EXERCISE OBJECTIVE >>
Using the text on Aquinas' treatment of the passion of Christ, decide whether each statement agrees with it. Answer yes or no for each and quote the deciding words exactly. (a) In the STh passage, Aquinas looks for his answer by weighing divine justice and divine mercy. (b) Aquinas mentions five points there about the meaningfulness of being liberated by Christ's passion. (c) According to the text, Christ merits for us liberation from sin and nothing more.

TEXT SECTION >>

-- Opening Marker --

Similar but different is Aquinas’ treatment in the STh (III, q. 46 a. 3), where he explains why it is more fitting that we were liberated through the passion of Christ, than just by the will of God. Unlike in De Rationibus Fidei, Aquinas is not trying to find his answer in weighing divine justice and divine mercy, and contemplating whether it would have been more merciful to forgive sins without the need for the passion of Christ.16 Here he mentions five points with respect to the meaningfulness for human salvation of being liberated by Christ’s passion. That Christ died for us, shows us how much God loves man, and provokes man’s charity. Through his passion Christ gives us an example of obedience, humility, perseverance, justice and other virtues necessary for human salvation. Christ merits for us not only liberation from sin, but also justifying grace and the glory of beatitude.17 The immense cost of this redemption shows a greater necessity for man to keep himself from sin. And lastly it means that a greater dignity is acquired for man, now that the devil is conquered through someone who exists in human nature.18 These five points are aptly distinguished according to form and cause: the example of divine love, the example of human virtue, and the example of the great cost of the passion belong to form,

16 Two questions earlier, Aquinas had already settled this important problem: STh III, q. 46 a. 1 ad 3.

-- Closing Marker --

LISTED RECORDS >>
-- Opening Marker --

GGA-PBE gives TiMo2 [P-3m1] an average DOS within approximately ±0.2 eV of the Fermi level of 1.084 states/eV per atom. GGA-PBEsol gives GaAlNP [No. 156] a cell parameter a of 3.459 Å, a c-axis length of 5.801 Å, a density ρ of 3.914 g/cm3 and an average nearest-neighbor distance of 2.058 Å.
Crystal	Symmetry	Method	Volume [Å³ per atom]
Mg2Pt3O8	P63mc	DFT-r2SCAN	11.4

1. Fe3GaSi2 (P6/mmm): HSE03 net moment 0.00 μB/atom
2. SrPt2SiAl (I-4m2), on the lattice of SrPt2GaAl: DFT (PBEsol) density of states within about 0.2 eV of the Fermi level 0.477 states/eV per atom, Drude plasma energy (mean over directions) 5.562 eV, Drude plasma energy (in the basal plane) 6.390 eV, Drude plasma energy (along c) 3.339 eV, resistivity times mean free path, ρλ (mean over directions) 11.28 10⁻¹⁶ Ω m², resistivity times mean free path, ρλ (in the basal plane) 8.591 10⁻¹⁶ Ω m²
3. SrMgAl4 (P6/mmm), +2% uniaxial strain along [11-20], other dimensions held: HISS density of states within about 0.2 eV of the Fermi level 0.383 states/eV per atom
4. TaNbAgCl12 (P1): r²SCAN+D3(BJ)-ATM energy of formation -1.36 eV/atom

Simulation summary

Ga3Al2Sb3Bi2 (R3m), +2% biaxial strain in the (0001) plane by DFT-PBEsol -> a-axis lattice constant 4.481 Å, c lattice constant 53.23 Å, density 5.633 g/cm³, mean nearest-neighbour distance 2.691 Å, distance from gallium to the closest atom in its first coordination shell 2.655 Å, distance from gallium to the furthest atom in its first coordination sphere 2.739 Å
SnGe3Se4 (Pm) by rev-vdW-DF2 -> cell volume per atom 24.5 Å³ per atom
Ga3AlP4 (Cm), +1% biaxial strain in the (010) plane by DFT (r2SCAN) -> cell volume per atom 20.6 Å³ per atom
MnNiAg2 (P4/mmm), on the lattice of MnNiZn2 by DFT-PBEsol -> net spin moment 0.84 Bohr magnetons per atom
DFT-r2SCAN predicts that a neutral copper vacancy in Cs6Cu12ScTi2Mo2ReTe8Se12S4 (Pm, monoclinic) (Cu-rich growth conditions) has a formation energy E_f of 0.67 eV.

DFT-r2SCAN gives a neutral cobalt vacancy in ordered MnCoNiGe0.25Si0.75 (P4mm, tetragonal) (Co-rich growth conditions) a formation energy E_f of 0.83 eV.

DFT-r2SCAN gives a neutral In vacancy in InTi4N5 (C2/m) (In-rich) a formation energy E_f of 0.37 eV.

DFT-r2SCAN predicts that a neutral aluminum vacancy in Ca7Mg10Al16Te40 (R3, rhombohedral) (Al-rich growth conditions) has a formation energy E_f of 0.77 eV.

DFT-r2SCAN gives a neutral nitrogen vacancy in NaB3N (P-3m1, trigonal) (N-rich growth conditions) a formation energy E_f of 5.43 eV.

DFT-r2SCAN predicts that a neutral silicon vacancy in Cs2BeSiH6 (P3m1, trigonal) (Si-rich growth conditions) has a formation energy E_f of 0.60 eV.

DFT-r2SCAN gives a neutral sulfur vacancy in Y8P3S4 (C2/m, monoclinic) (S-rich growth conditions) a formation energy E_f of 4.85 eV.

DFT-r2SCAN gives a neutral tin vacancy in Ti25Pd27Sn26 (R3, rhombohedral) (Sn-rich growth conditions) a formation energy E_f of 3.16 eV.

r²SCAN+rVV10 gives a neutral iodine vacancy in Cs6PdI4 (R-3c, rhombohedral) (I-rich growth conditions) a formation energy E_f of 3.64 eV.

DFT-r2SCAN gives a neutral oxygen vacancy in NbO(AsO4) (Pnma, orthorhombic) (O-rich growth conditions) a formation energy E_f of 2.03 eV.

DFT-r2SCAN predicts that a neutral N vacancy in Hf3GeN (Cmcm) (N-rich) has a formation energy E_f of 4.36 eV.

r²SCAN+rVV10 gives a neutral zinc vacancy in Cs7Zn12InSe16 (P1, triclinic) (Zn-rich growth conditions) a formation energy E_f of -1.09 eV.

DFT (LDA) gives a neutral Cu vacancy in Ti4CuAu3 (Pmm2) (Cu-rich) a formation energy E_f of 1.87 eV.

DFT-r2SCAN gives a neutral oxygen vacancy in Li8NbO6 (P-1, triclinic) (O-rich growth conditions) a formation energy E_f of 6.77 eV.

DFT-r2SCAN gives a neutral oxygen vacancy in BaIn3Ta4O12 (R-3m, rhombohedral) (O-rich growth conditions) a formation energy E_f of 5.84 eV.

DFT-r2SCAN gives a neutral nitrogen vacancy in Li2MgHf2N4 (P63/mmc, hexagonal) (N-rich growth conditions) a formation energy E_f of 4.17 eV.

r²SCAN+rVV10 gives a neutral tellurium vacancy in Ag2SiTe3 (Imm2, orthorhombic) (Te-rich growth conditions) a formation energy E_f of 1.27 eV.

DFT-r2SCAN gives a neutral Ca vacancy in NaCa12Sn4SbTe18 (Cm) (Ca-rich) a formation energy E_f of 3.84 eV.

DFT-r2SCAN gives a neutral nitrogen vacancy in NaSr14B5N15 (P4/m, tetragonal) (N-rich growth conditions) a formation energy E_f of 0.36 eV.

r²SCAN+rVV10 predicts that a neutral tellurium vacancy in LiBiTe2 (R-3m, rhombohedral) (Te-rich growth conditions) has a formation energy E_f of 1.94 eV.

DFT-r2SCAN gives a neutral titanium vacancy in TiNiRh2 (P63/mmc, hexagonal) (Ti-rich growth conditions) a formation energy E_f of 4.70 eV.

DFT-r2SCAN predicts that a neutral bromine vacancy in La8LuSc7SbAsSe12S8Br2 (P1, triclinic) (Br-rich growth conditions) has a formation energy E_f of 3.72 eV.

DFT-r2SCAN predicts that a neutral oxygen vacancy in K2CaOsO6 (Fm-3m, cubic) (O-rich growth conditions) has a formation energy E_f of 1.51 eV.

r²SCAN+U predicts that a neutral arsenic vacancy in SrV11As8O35 (P4, tetragonal) (As-rich growth conditions) has a formation energy E_f of 2.16 eV.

Calculated properties

formula; symmetry; case; functional; remark; result
alpha-cristobalite SiO2(101) with 4.9 surface Si-H sites/nm²; -; reaction Si-H* + HfCl4 → Si-Cl* + HfHCl3, 1.63 nm² cell, gas at 10 Pa; transition-state theory on optB88-vdW//r2SCAN+rVV10; r2SCAN+rVV10 missed its lab check on sticking probabilities; "Arrhenius activation energy referenced to the adsorbed state at 250 °C 1.12 eV; log10 k_fwd (k_fwd in s⁻¹, adsorbed reactant) at 250 °C 0.9; log10 of the reverse rate constant in s⁻¹ at 250 °C 10.7; log10 γ (γ = reaction probability per collision) at 250 °C -11.5"
bare Ru(0001); -; "trichloro(cyclopentadienyl)hafnium adsorbed on a full inhibitor layer of acetylacetone (enol) (bound by Hacac → C5H7O2* + ½ H2; 2.5 per nm²), 1.57 nm² cell"; rev-vdW-DF2//r2SCAN+rVV10; not checked against measurements; molecular adsorption energy (negative if bound) -0.64 eV
decomposition of surface-bound NHN to surface-bound N2 and hydrogen adatom on Mo(321); -; -; rev-vdW-DF2; -; "length of the breaking N-H bond in the transition state 1.35 angstrom; rigid-slab imaginary frequency at the first-order saddle point, given as a positive number 1251 cm⁻¹; net Bader charge on the adsorbate in the activated complex -1.51 e; zero-point energy contribution to the forward activation barrier -0.15 eV"
BN; F-43m; substitutional Zn on the B site at the (111) intrinsic stacking fault, charge -1; HSE06 on r2SCAN geometries; not checked against measurements; dopant segregation energy at the site closest to the fault plane, taken from the side of the polar fault with the lower dopant energy, negative values meaning segregation is favored -0.284 eV
gas-phase dissociative electron attachment e⁻ + PMe → P + CH3⁻; -; -; ωB97M-V//ωB97X-D3(BJ); not checked against measurements; 0 K thermochemical threshold energy 2.74 eV
hydrogen-terminated silicon (110) surface with one H atom on each topmost Si; -; reaction Si-H* + SiMe3(NMe2) → Si-NMe2* + SiHMe3 (SiMe3(NMe2) = (dimethylamino)trimethylsilane), 1.25 nm² cell; rev-vdW-DF2//r2SCAN+rVV10; r2SCAN+rVV10 missed its lab check on barriers; "reaction barrier from the adsorbed state 2.20 eV; transition-state energy relative to the separated reactants 1.76 eV"
the gas-phase dissociative ionization e⁻ + Ti(vinyl)Cl3 → TiCl3⁺ + C2H3 + 2 e⁻; -; -; ωB97M-V//ωB97X-D3(BJ); not checked against measurements; 0 K thermochemical threshold energy 11.57 eV
a-In–Ga–Zn–O with cation ratio In:Ga:Zn = 1:1:2; -; 18 Ga atoms, defect-free, quenched sample 1; r2SCAN meta-GGA; "such values missed their lab check; a learned potential made the glass"; "absolute gallium-71 quadrupolar coupling C_Q averaged over all gallium atoms 16.6 MHz; average absolute nuclear quadrupole coupling constant (C_Q) of ⁷¹Ga for the 15 sites with 4-fold oxygen coordination 16.3 MHz; average absolute nuclear quadrupole coupling constant (C_Q) of ⁷¹Ga for the 3 sites with 5-fold oxygen coordination 17.6 MHz"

{"compound": "scission of surface-bound CCHCCHCO into surface-bound CHCCHC and CO on Ru(0001)", "method": "RPBE//rev-vdW-DF2", "intrinsic activation energy of the surface step, from the adsorbed reactant [eV]": 0.68}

First-principles data

formula; symmetry; system; theory; result; expt.
rhombohedral InLaOP; No. 166; (01-12) surface, top layer In, then P, from the bulk band edges; HSE; ionization potential 4.39 eV; -
monoclinic strontium monoaluminate; No. 5; (001) surface, top layer O, then Sr, from the bulk band edges; HSE; ionization potential 6.76 eV; -
monoclinic K4Mo2O6S2·3H2O; No. 15; (001) surface, top layer OH, then K; r²SCAN; surface energy per unit area 0.24 J/m^2; -
1T-nickel ditelluride; -; (01-11) surface, top layer Te, then Ni; r2SCAN+rVV10; E_vac − EF 4.87 eV; NiTe2 (P-3m1): work function 4.5 eV (single crystal, (0001) face, 300 K, low-energy cutoff in two-photon photoemission)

[DFT-PBEsol] beta-KBH4(100) slab, 7.0-Å-thick slab: valence band maximum below the vacuum level = 6.3 eV
[DFT-r2SCAN] Ga3AlIn6P4As6 (No. 6): formation enthalpy = -0.4 eV/atom
[DFT-r2SCAN] AuMnZr6 (No. 65): a = 6.709 angstrom, length of lattice vector b = 14.80 angstrom, cell parameter along the c axis = 3.305 angstrom, calculated density = 8.088 g cm⁻³, average distance from each atom to its closest neighbor = 2.883 angstrom, mean bond length at the Au site for 14-fold coordination = 3.149 angstrom
[DFT-r2SCAN] Sc3Se2S2 (No. 12): shortest nearest-neighbor distance = 2.619 angstrom
[r2SCAN+rVV10] Y3AsS2(10-10) slab (No. 164), 10.2-Å-thick slab: density of states within about 0.2 eV of the Fermi energy = 0.448 states/eV per atom
[DFT-HSE06] HgGeTe (P3m1), neutral Hg vacancy, 27-atom cell, from the pure elements (remark: doubtful: it includes the strain energy of another functional's geometry): formation energy E_f = 0.1 eV
[vdW-DF2] Zn2Cd3MgO6 (No. 6), neutral point defect V_O (site 3 of 6), 24 atoms/cell: calculated largest spacing between adjacent energy levels near the Fermi level = 1.013 eV, calculated E_LUMO − E_HOMO = 1.013 eV
[DFT-HSE06] VO2(110) slab (No. 63), 9.3-Å-thick slab: calculated E_gap = 1.7 eV [experiment: bulk VO2 (monoclinic, P21/c): optical gap 0.62 eV (semiconducting phase, just below the 340 K transition, optical measurements)]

Calculated properties

HfCuGe2 [P4/nmm], (112) surface | RPBE | RPBE E_ads(CO2, molecular): -0.22 eV
Ba3 Ge5(111) slab [Cmcm] | RPBE | RPBE E_ads(CO2, molecular): -1.24 eV
MnNb4S8 [P63/mmc], (0001) surface | RPBE | RPBE E_ads(CO2, molecular): -0.24 eV
Cu3TaTe4 [P-43m], (100) surface | RPBE | RPBE E_ads(CO2, molecular): -0.09 eV
CeZn2Al2 [I4/mmm], (112) surface | RPBE | RPBE E_ads(CO2, molecular): -0.47 eV
Ni1 Zn4 Zr1(001) slab [Pmma] | RPBE | RPBE E_ads(CO2, molecular): -1.21 eV
CoTiO3 [R-3], (10-14) surface | RPBE | RPBE E_ads(CO2, molecular): -0.08 eV
YGa6 [P4/nbm], (201) surface | RPBE | RPBE E_ads(CO2, molecular): -0.14 eV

Mg3Zn5S4Se4 (Pm), -0.75% uniaxial strain along [010] / MACE-MPA-0 (machine-learned potential) / volume: 23 Å³ per atom
HfS2, sheet, +2% uniaxial strain along a shortest lattice vector, other dimensions held / DFT (PBE) / mean distance to the nearest neighbour: 2.553 Å / height between the outermost atoms: 2.857 Å / shortest distance from Hf to its first shell of neighbours: 2.553 Å / longest distance from Hf to its first shell of neighbours: 2.569 Å
CrNNb (#129), -0.5% biaxial strain parallel to (001) / DFT (PBE) (remark: without LO-TO splitting) / highest zone-center phonon frequency: 563 cm⁻¹
Ge$_{2}$HfO$_{6}$Ti (#225) / DFT (LDA) (remark: doubtful) / hole mass (harmonic mean over directions): 1.514 m_e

{"formula": "C20H20S2", "sg": "No. 2", "case": "at a pressure of 2 GPa", "xc": "rVV10", "remark": "without LO-TO splitting", "ω_max(Γ) [cm-1]": 3138}
{"formula": "Hg2Cd6S7Se", "sg": "No. 156", "case": "cell parameters taken from Pb2Cd6S7Se", "xc": "LDA", "theoretical band gap [eV]": 0.0}
{"formula": "Cr2TaNbC4", "sg": "No. 74", "case": "Imma ordered phase, 62% dissimilar pairs", "xc": "LDA", "remark": "not the ground state; doubtful: it includes the strain energy of another functional's geometry", "E_form [eV/atom]": -0.1}
{"formula": "TiSn2O6", "sg": "P-31m", "case": "on the lattice of ZrSn2O6", "xc": "PBEsol", "bulk modulus B [GPa]": 140}
{"formula": "ZnMnF6", "sg": "No. 149", "xc": "PBEsol", "effective mass of electrons [m₀]": 1.94}
{"formula": "CaVCrB6", "sg": "No. 44", "xc": "HSE06", "theoretical band gap [eV]": 0.0}
{"formula": "Sr2PdAl", "sg": "No. 160", "xc": "r²SCAN", "atomic volume [A^3/atom]": 35}
{"formula": "ZrCo6P4", "sg": "P-6m2", "xc": "PBEsol", "density of states within about 0.4 eV of the Fermi energy [states/eV per atom]": 0.670}
{"formula": "Mg2Cd2HgTe5", "sg": "Cm", "case": "+2% biaxial strain in the (001) plane, other dimensions held", "xc": "r²SCAN", "effective mass of electrons [m₀]": 0.12}
{"formula": "Nb5Ir7", "sg": "Pmm2", "case": "-1.2% uniaxial strain along [010]", "xc": "PBEsol", "density of states within about 0.4 eV of the Fermi energy [states/eV per atom]": 0.802, "strain energy [meV/atom]": 2.830, "uniaxial stress σ (positive in tension) [GPa]": -5.026}
{"formula": "La3TiO4Cl5", "sg": "Pnma", "case": "-1% biaxial strain in the (100) plane", "xc": "PBEsol", "atomic volume [A^3/atom]": 19}
{"formula": "CS2", "sg": "Pbcn", "case": "at 0.5 GPa", "xc": "HSE06+BSE", "lowest direct exciton binding energy [eV]": 2.333}
{"formula": "PtRuNiSi3", "sg": "Pm", "xc": "r²SCAN", "density of states within about 0.4 eV of the Fermi energy [states/eV per atom]": 0.272}
{"formula": "SrTe3", "sg": "P-421m", "xc": "AM05", "polycrystalline Poisson's ratio ν (Hill average)": 0.161, "polycrystalline longitudinal sound velocity [km/s]": 3.122, "polycrystalline transverse sound velocity [km/s]": 1.984, "Debye temperature from elastic constants [K]": 205.9}
{"formula": "zinc blende CdS", "case": "uniaxial [110] strain of +1%", "xc": "Stillinger-Weber (force field)", "strain energy [meV/atom]": 0.799, "uniaxial stress σ (positive in tension) [GPa]": 1.027}
{"formula": "tetradymite-type Bi2Se2Te", "case": "uniaxial strain ∥ [0001]: +3.6%, transverse dimensions constant", "xc": "rVV10", "mh* (harmonic average over directions) [m₀]": 0.278, "strain energy [meV/atom]": 5.027, "uniaxial stress σ (positive in tension) [GPa]": 1.277}
{"formula": "ZnTlN3O6", "sg": "No. 146", "xc": "SevenNet-l3i5 (machine-learned potential)", "bulk modulus B [GPa]": 28}
{"formula": "Ba4Ag8SnBiAs6", "sg": "I-42m", "xc": "PBEsol", "atomic volume [A^3/atom]": 24}
{"formula": "Ir3Pt2Ni", "sg": "No. 12", "xc": "r2SCAN+rVV10", "density of states within about 0.2 eV of the Fermi energy [states/eV per atom]": 1.244}
{"formula": "Li2MoF6", "sg": "No. 149", "xc": "MS-B86bl", "net spin moment [Bohr magnetons per atom]": 0.2}
{"formula": "Cs5AuO2Te", "sg": "No. 123", "xc": "HSE06", "E_form [eV/atom]": -1.1}
{"formula": "CuCl2", "case": "sheet, -1.2% uniaxial strain in its plane, at right angles to a shortest lattice vector", "xc": "r²SCAN", "remark": "doubtful", "largest atomic spin magnetic moment [μB]": 0.552}
{"formula": "Mn13Co2", "sg": "No. 12", "case": "at a pressure of 5 GPa", "xc": "PBEsol", "remark": "doubtful", "density of states within about 0.4 eV of the Fermi energy [states/eV per atom]": 1.343, "spin polarisation in the vicinity of the Fermi level [%]": 8.25, "largest atomic spin magnetic moment [μB]": 1.144}
{"formula": "K2Sc2Bi2S", "sg": "No. 139", "xc": "LDA", "remark": "doubtful: it includes the strain energy of another functional's geometry", "E_form [eV/atom]": -1.1}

Simulation summary

Formula, Symmetry, Method, Remark, Highest optical phonon frequency at Γ [cm⁻¹]
C17Fe5PdO16, "P-1, #2", rVV10, without LO-TO splitting, 2054
ordered Zn0.5Hg0.5Se0.25Te0.75, "P3m1, #156", MACE-MPA-0 (machine-learned potential), without LO-TO splitting, 175
GeHf5N8, "F-43m, #216", PBEsol, without LO-TO splitting, 820
Nb2BiS6, "C2/m, #12", MACE-MPA-0 (machine-learned potential), doubtful: it relaxed to a cell whose proportions differ from the given one's by over 8%; without LO-TO splitting, 328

-- Closing Marker --

RESULT FOR THIS EXERCISE >>
(a) No: "Aquinas is not trying to find his answer in weighing divine justice and divine mercy".
(b) Yes: "Here he mentions five points with respect to the meaningfulness for human salvation of being liberated by Christ’s passion."
(c) No: "Christ merits for us not only liberation from sin, but also justifying grace and the glory of beatitude."